▸ **Task details**
Using the article below on signal tags for a bash loop, answer these questions in brief.
1. What is the file name of the bash loop that spawns agents?
2. Which tag means that the loop should stop and wait for a human?
3. How many signals does the second rule allow per output?

▸ **Text under study**
■ ■ ■ ■

Sergey Kopanev: you sleep — agents ship

Go Back
Building AI Autopilot · Part 13

Natural Language Was the Problem. Six XML Tags Were the Fix.


Building AI Autopilot for code, research, and workflows.

The bash loop can’t parse intentions. It can only parse text.

HLTM is a personal automation layer that runs AI agents autonomously. A bash loop — hltm-loop.sh — spawns agents with fresh context every round. The goal: drop a brief, come back to working code.

The agent was writing: “I’ll now proceed to review the changes and verify correctness before moving to the next step…” — and the loop had no idea if it was done, starting, or stuck.

It was reading natural language and guessing.

Guessing is unreliable.

The Signal Problem

Every round, the bash loop needed to know one thing: what happened, and what happens next.

Natural language gave it everything except that.

“I’ve completed the implementation and believe the code is ready for review.” Is it done? Is it asking for review? Is the task closed? The loop had to infer. It inferred wrong often enough to matter.

The loop needed a contract. Not prose. A signal.

Six Tags

<loop:update>progress message</loop:update>
<loop:stage>review:task-123</loop:stage>
<loop:human>need input on X</loop:human>
<loop:failed>stuck after 3 attempts</loop:failed>
<loop:done>summary of what was completed</loop:done>

That’s it. The entire protocol.

Each tag has one job. No overlap. No ambiguity.

<loop:update> — still working, here’s where I am. <loop:stage> — move to a different stage, carry this task ID. <loop:human> — stop the loop, wait for a human. <loop:failed> — I’m stuck, escalate. <loop:done> — task complete, summarized.

The Rules Are Half the Protocol

The tags don’t work without two rules baked into every prompt:

Emit the tag. Stop immediately. Do not continue writing.

One signal per output. No commentary after the tag.

Without those rules, agents emit the tag then keep going. “I’ve completed the work. <loop:done> However, I also noticed a potential issue with…” The tag is now buried in prose. The loop reads it, acts on it, misses the caveat. The caveat mattered.

Stop is not optional. Stop is part of the signal.

■ ■ ■ ■

▸ **Provided data**

Relaxed point defects in Lu2NiGe6 (C2/m)

Each is one defect in a periodic cell, named by the atoms that it adds and removes. Nearby atoms may have rearranged, and its site needn't be the most stable one. Unless it was free, the lattice is the bulk crystal's, which may come from another functional.

One interstitial H atom (Ge12HLu4Ni2), relaxed in r2SCAN with the lattice free:
19
Lattice="-3.9221 -3.997 0.0033 -3.9245 3.9994 -0.0033 9.7996 0.0056 -10.5162" pbc="T T T"
Ge 3.046 0.05 -9.802
Ge 6.868 0.054 -9.599
Lu 4.957 -1.95 -8.815
Lu 4.957 2.079 -8.789
Ni 2.998 0.064 -7.502
Ge 3 -2.092 -6.48
Ge 0.867 0.066 -6.49
Ge 5.129 0.068 -6.487
Ge 2.998 2.223 -6.485
Ge -0.926 -2.077 -3.989
Ge -3.05 0.082 -3.99
Ge 1.201 0.076 -3.99
Ge -0.924 2.234 -4.003
Ni -0.924 0.067 -2.957
Lu -2.979 -1.93 -1.66
Lu -2.799 2.093 -1.671
Ge -4.814 0.231 -0.89
Ge -0.957 -0.08 -0.675
H -4.864 -2.098 -0.511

■ ■ ■ ■

▸ **Expected output**
1. hltm-loop.sh
2. <loop:human>
3. One